On November 30, the Barnstable Board of Health passed a law that prohibited the purchase of any tobacco or nicotine products to anyone under the age of 21. This toughens the bill passed by Gov. Charlie Baker in July, which enforces the same thing — however, under the state bill, anyone in the age bracket of 18 to 21 would have been “grandfathered-in,” meaning that all persons who turned 18 before 2019 could still purchase tobacco products.

At the start of his campaign, the tobacco and nicotine age wasn’t something State Rep. Will Crocker of the 2nd Barnstable district was advocating for or against. It was on his radar, but only a blip. But looking further into the marketing of these products, Crocker said he became concerned with “a movement by the tobacco companies towards trying to market their product to younger members — teenagers, people under the age of 18 specifically — through their advertising.”

JUUL, the infamous company that is dominating the vaping industry, has faced backlash like this for their marketing schemes, and has swapped young adults for former smokers in their ads, and changed pod flavors like “cool cucumber” and “creme brulee” to simply “cucumber” and “creme,” respectively. The FDA then took matters into their own hands this fall, prohibiting the sale of all flavors except and tobacco and menthol/mint variations at gas stations and convenience stores.

Still, many, like Crocker, doubt whether this is even enough to “delay the availability of products to someone who is underage.”

Instead, the Massachusetts lawmakers have confidence that raising the purchasing age will do that. “If we raise the age to 21, there would be a possibility of a young adult deciding when they were older not to smoke,” Crocker said. When they’re older and haven’t tried it, or maybe tried it but did not become involved in it, they would be more mature, and more likely to not start.”

But, what about the young adults and teenagers who have already become addicted?

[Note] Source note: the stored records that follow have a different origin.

DFT results

RPA@r2SCAN predicts that ScHfTi4 (No. 174) (remark: doubtful: the cell and its end members may not have kept one structure) has a ΔE_mix vs. P-62m ScTi5 and P-62m ScHf5 of 17.05 meV/atom.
DFT results

At the DFT-HSE06 level, diamond cubic Si (space group Fd-3m) shows a Si–Si distance to the 4 nearest Si neighbors of 2.35 Å and a k_stretch(Si–Si) for the 4 closest Si atoms of 8.1 eV/Å².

{"compound": "Hg3Zn2SeTe4", "space_group": "Cm", "method": "GGA-PBEsol", "formation enthalpy [eV per atom]": -0.18}
{"compound": "caesium silver antimony chloride double perovskite", "space_group": "Fm-3m", "method": "GGA-PBEsol", "formation enthalpy [eV per atom]": -1.36}
{"compound": "CaPb3I8", "space_group": "P-3m1", "system": "two-dimensional structure, 1 layer", "method": "PET-OMat-S+D3(BJ) (machine-learned potential)", "formation enthalpy [eV per atom]": -1.13}
{"compound": "Hf2NbCN2", "space_group": "Pmm2", "method": "GGA-PBE", "remark": "doubtful: it includes the strain energy of another functional's geometry", "formation enthalpy [eV per atom]": -1.31}
{"compound": "CdBi2O6", "space_group": "Pmn21", "method": "SCAN", "remark": "doubtful: it includes the strain energy of another functional's geometry", "formation enthalpy [eV per atom]": -0.83}
{"compound": "HfZrTaSe6", "space_group": "P312", "system": "two-dimensional structure, 1 layer", "method": "PBE+D3(BJ)", "formation enthalpy [eV per atom]": -1.01}
{"compound": "MgLaTl", "space_group": "P-62m", "method": "PBE+D3(BJ)", "remark": "doubtful: it includes the strain energy of another functional's geometry", "formation enthalpy [eV per atom]": -0.39}
{"compound": "ZrRuSi", "space_group": "P-62m", "method": "PW91", "remark": "doubtful: it includes the strain energy of another functional's geometry", "formation enthalpy [eV per atom]": -0.93}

One recent Barnstable High School graduate, now 19, first picked up a JUUL sophomore year.

“Looking back on it, I never should’ve done it. I wish I could go back and tell myself not to start.”

It’s an expensive addiction, and another 20 year-old BHS grad exclaimed, “It feels like [JUUL] has been stealing my money.”

Now that the law is in effect, Crocker noted that “the whole JUUL process is something that we really need to look into. It’s gotten so popular so quick that there needs to be long-term research on it.”

  However, additional research isn’t necessary to prove the fact that nicotine is addictive — so much so that it ranked third, behind heroin and cocaine, on CNN’s list of the world’s most addictive substances.

While the other four substances on this list, including barbiturates and alcohol, all have abuse and recovery programs in place to aid addiction, programs for nicotine addiction, specifically nicotine from JUUL or another vaping device, seem few and far between.

“If I’m going to quit now, it’s kind of like I have to do it on my own,” the 19 year-old said.

In the future, there may be recovery aids in place for the vaping epidemic, and Crocker explained that laws like this have only started the process of keeping tobacco and nicotine products away from teenagers — there still is work to be done.

“Local government — the government that is closest to the people — is the most effective,” he explained. “The school board, principals and superintendent make rules for their students and faculty, just like the local government does for its communities.”